The G80 graphics processor can be viewed as consisting of two parts. We have described the execution core above. The other part is called Lumenex Engine and it is responsible for sampling and filtering textures as well as for full-screen antialiasing, HDR, and the output of the rendering results to the monitor. In other words, this part of the G80 incorporates texture caches, memory access interface, TMUs and ROPs.
The flowchart of the G80 shows that the 128 stream processors are organized into 8 groups with 16 processors in each. Each group has a corresponding texture sampling and filtering unit, consisting of 4 TMUs. So, the G80 contains a total of 32 TMUs each of which is designed like follows:
Each TMU contains one sampling and two filtering units. The speed of bi-linear and 2x anisotropic filtering is 32 pixels per cycle for each filtering type. Bi-linear filtering of FP16 textures is performed at the same speed whereas the speed of FP16 2:1 anisotropic filtering is 16 pixels per cycle. The GeForce 8800 GTX’s Lumenex Engine is clocked at 575MHz, so the theoretical scene fill rate is 18.4 gigatexels per second when both bi-linear and 2x anisotropic filtering are in use.
The raster operators, also part of the Lumenex Engine, are grouped in 6 sections, each of which can process 4 pixels (with 16 subpixel samples) per cycle, which provides a total of 24 pixels per cycle with color and Z values processing. If only the Z-buffer is employed, the max number of processed pixels is 192 per cycle in normal mode and 48 per cycle with 4x multisampling.
The ROP subsystem supports all kinds of antialiasing: multisampling, super-sampling and transparency antialiasing. In addition to the standard selection of FSAA modes, the new GPU offers 8x, 8xQ, 16x and 16xQ which will be discussed below. Antialiasing of textures in FP16 and FP32 formats is fully supported, so the problem of the GeForce 6 and 7 architectures that could not simultaneously use FSAA and FP HDR is solved in the GeForce 8.

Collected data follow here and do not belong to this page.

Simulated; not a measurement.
{"formula": "La7Sc", "space_group": "Fm-3m", "property": "Bader charges", "method": {"name": "r²SCAN, with Bader's analysis of the density", "program": "our DFT code", "known_error": "In our tests on over 100 crystals, our DFT code's and VASP's mean charges of an element differed by 0.01 e in the median, and by about 0.3 e at most, in perchlorates, where our DFT code's match a calculation with all the electrons."}, "notes": ["Sites are numbered by element in the order of the structure's list, and are given only where an element's atoms differ by 0.05 e or more.", "A Bader charge is not an oxidation state: in a salt it's usually smaller, and in an alloy it also counts how the atoms share the space.", "Our own script averages the atoms' charges, and gives any maximum of the density on a bond between two like atoms of a non-metal or metalloid to those atoms.", "Electrons between the atoms, as in an electride, count as an atom's unless the density has a maximum there."], "caution": "The crystal's structure or ground state is in some doubt; see the notes after the results.", "structure": {"cell": {"a": 10.406}, "sites": [["La", "4a", 0, 0, 0], ["La", "24d", 0, 0.25, 0.25], ["Sc", "4b", 0.5, 0.5, 0.5]], "relaxed_in": "r²SCAN", "starting_structure": "a calculated one from the Alexandria database"}, "values": {"mean_charges_e": {"La": 0.03, "Sc": -0.2}, "charges_of_unlike_sites_e": {"La1": -0.07, "La2": 0.05}, "mean_basin_volumes_Å3": {"La": 35.7, "Sc": 32.0}}, "ground_state": {"method": "r²SCAN", "program": "our DFT code", "energy_above_hull_meV_per_atom": 28, "magnetic_order": "antiferromagnetic"}, "notes_on_the_results": {"notes": ["The remaining notes are on the crystal's structure and ground state.", "Only some starts reach its moments, and DFT often gives such a metal moments that the real one lacks, so this one's may not be real."]}, "run_times": {"this_property": ["Our DFT code, r²SCAN single point with Bader charges, 2 runs (16 atoms, 256 k-points, spin-polarised): 65 to 97 s each on 16 vCPUs (AMD EPYC)."]}}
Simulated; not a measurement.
{"formula": "Ba2CoF6", "space_group": "I4/mmm", "property": "band gap and magnetic moments under pressure", "method": {"name": "r²SCAN+U (U = 2.3 eV on Co), from cells of slightly less and more volume with the shape and atoms relaxed, at 0 K", "program": "dft", "known_error": "In our tests of r²SCAN on nine mostly stiff crystals without moments, the gap's dE/d ln V was on average 1.0 eV from the measured one and its dE/dP 7 meV per GPa, though a soft crystal's error per GPa can be many times that, and those tests say nothing of a magnet's slopes."}, "notes": ["The remaining notes are on the crystal's structure and ground state.", "In our tests on five chlorides and bromides, the gap in r²SCAN with a U was up to 1.5 eV too narrow. We have tested no fluoride, whose gap may be several eV too narrow.", "r²SCAN+U can choose the wrong magnetic order, or give one to a crystal that really has none."], "structure": {"cell": {"a": 4.117, "c": 16.07}, "sites": [["Ba", "4e", 0, 0, 0.3491], ["Co", "2a", 0, 0, 0], ["F", "4c", 0, 0.5, 0], ["F", "4d", 0, 0.5, 0.25], ["F", "4e", 0, 0, 0.1221]], "relaxed_in": "r²SCAN+U (U = 2.3 eV on Co)", "starting_structure": "a calculated one from the Materials Project"}, "values": {"gap_slope_with_pressure_meV_per_GPa": -17.0, "gap_slope_with_log_volume_eV": 1.11, "least_direct_gap_slope_with_log_volume_eV": 1.11, "log_moment_slope_with_log_volume": 0.02, "hydrostatic_bulk_modulus_GPa": 65.3}, "ground_state": {"method": "r²SCAN+U", "program": "dft", "energy_above_hull_meV_per_atom": 7, "band_gap_eV": 3.83, "magnetic_order": "antiferromagnetic"}, "notes_on_the_results": {"notes": ["With 2% less and more volume (steps of 0.02 in ln V), and the shape and atoms relaxed, in the same magnetic order, the pressure changes by +1.36 and −1.25 GPa, which is a bulk modulus of 65.3 GPa. Each 1% of volume changes a by 0.23% and c by 0.54%.", "The r²SCAN+U gap changes by −22 meV when squeezed and by +22 meV when stretched, so dE/d ln V is 1.11 eV and dE/dP is −17.0 meV per GPa.", "The least direct gap changes by −22 meV when squeezed and by +22 meV when stretched, so its dE/d ln V is 1.11 eV and its dE/dP is −17.0 meV per GPa.", "The integral of the spin density's size, which is 0.33 μB per atom, changes by −0.04% when squeezed and by +0.04% when stretched, so d ln m/d ln V is 0.02.", "The remaining notes are on the crystal's structure and ground state.", "Another structure of this formula, one built by analogy with a form of Ba₂CuF₆, in space group Cmce, lies 5 meV per atom below the crystal."]}, "run_times": {"this_property": ["r²SCAN+U relaxation in a fixed cell, 9 runs (18 atoms, 160 k-points, spin-polarised): from 24 s (1 step) to 63 s (4 steps) on 16 vCPUs, summing to 6.2 min.", "r²SCAN+U single point with band energies, 3 runs (18 atoms, 160 k-points, spin-polarised): from 26 s to 33 s (both of those: bands at 60 k-points) on 16 vCPUs (AMD EPYC), summing to 91 s.", "Together these used 2.1 vCPU-hours."]}}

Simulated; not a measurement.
{"formula": "LaPd2Ga", "space_group": "Pnma", "property": "vacancy", "of": {"defect": "Ga vacancy", "charge": 0}, "method": {"name": "r²SCAN supercell, relaxed in a fixed cell", "program": "our DFT code", "known_error": "In 25 pure metals the vacancy's energy was 0.3 eV from the measured one on average and up to 1.1 eV off; no alloy or metallic compound was checked, and of magnetic compounds only two oxides, whose O vacancies were 0.3 and 0.9 eV too high."}, "notes": ["It is in a supercell of 64 atoms that repeats every 11.7 Å.", "In the compound the chemical potential of Ga is at most its element's, and wherever it is lower, the vacancy costs less by as much."], "caution": "Some of these results are doubtful; see the notes after them.", "values": {"formation_energy_with_its_atom_put_in_its_element_eV": 2.02, "the_same_with_no_atom_moved_eV": 2.34, "element_as": "α-Ga (space group Cmce)", "change_of_net_moment_muB": 0.0}, "structure": {"cell": {"a": 7.686, "b": 7.039, "c": 5.871}, "sites": [["La", "4c", 0.0353, 0.25, 0.1542], ["Pd", "8d", 0.1742, 0.053, 0.5882], ["Ga", "4c", 0.3775, 0.25, 0.8452]], "relaxed_in": "r²SCAN", "starting_structure": "a calculated one from the Materials Project"}, "ground_state": {"method": "r²SCAN", "program": "our DFT code", "energy_above_hull_meV_per_atom": 0, "magnetic_order": "none"}, "notes_on_the_results": {"notes": ["The energy with no atom moved is rough, since it adds the gain by relaxing as found on the relaxation's coarser k-points.", "Relaxing moves the nearest atoms: 6 Pd by between 0.10 Å inwards and 0.04 Å outwards.", "The final run's finer k-points lowered the vacancy's energy by 0.08 eV, which is included. A learned potential (PET-OMat) gave DFT its first guess. It finds the crystal itself ready to distort, which may be its own error, so it didn't look for other minima, and one may be lower. From the undistorted crystal, DFT reached the same energy.", "The remaining notes are on the crystal's structure and ground state.", "An estimate puts this formula's other structure higher. It rests on a stored DFT result in ABINIT's r²SCAN, shifted by a fit to the scale of our DFT code's r²SCAN. Only the shift depends on a structure that a learned potential relaxed."]}, "run_times": {"this_property": ["The learned potential PET-OMat, relaxations of a supercell with a vacancy (63 atoms, 1 defect position): 40 s on 16 vCPUs (AMD EPYC).", "Our DFT code, r²SCAN relaxation in a fixed cell, 2 runs (16 k-points): 5 s (63 atoms, 4 steps) and 6 s (64 atoms, 5 steps) on one H100 GPU.", "Our DFT code, r²SCAN relaxation in a fixed cell (63 atoms, 16 k-points, 6 steps): 2.1 min on 16 vCPUs (Intel Xeon).", "Our DFT code, r²SCAN single point, 3 runs (63 atoms): from 88 s to 4.3 min (both of those: 16 k-points, spin-polarised) on 16 vCPUs (Intel Xeon), summing to 9.2 min.", "Our DFT code, r²SCAN single point, 2 runs (63 atoms, 16 k-points, spin-polarised): 6 s each on one H100 GPU.", "Our DFT code, r²SCAN single point, 3 runs: from 23 s (16 atoms, 64 k-points) to 2.5 min (63 atoms, 16 k-points) on 4 vCPUs, summing to 3.8 min.", "Together these used 3.4 vCPU-hours and 23 s of an H100.", "Its runs, timed or not, include those on the perfect crystal, but not any shared ones behind its element's energy."]}}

Nvidia says the memory subsystem of the GeForce 8800 features a new controller, yet it hasn’t changed greatly since the GeForce 7 series. The number of sections has grown from 4 to 6, so the total memory bus width has grown from 256 bits (4x64) to 384 bits (6x64). Support for GDDR4 has been added, although even ordinary 900 (1800) MHz GDDR3 can provide a bandwidth of 86.4GB/s. The high frequencies of GDDR4 are not yet called for.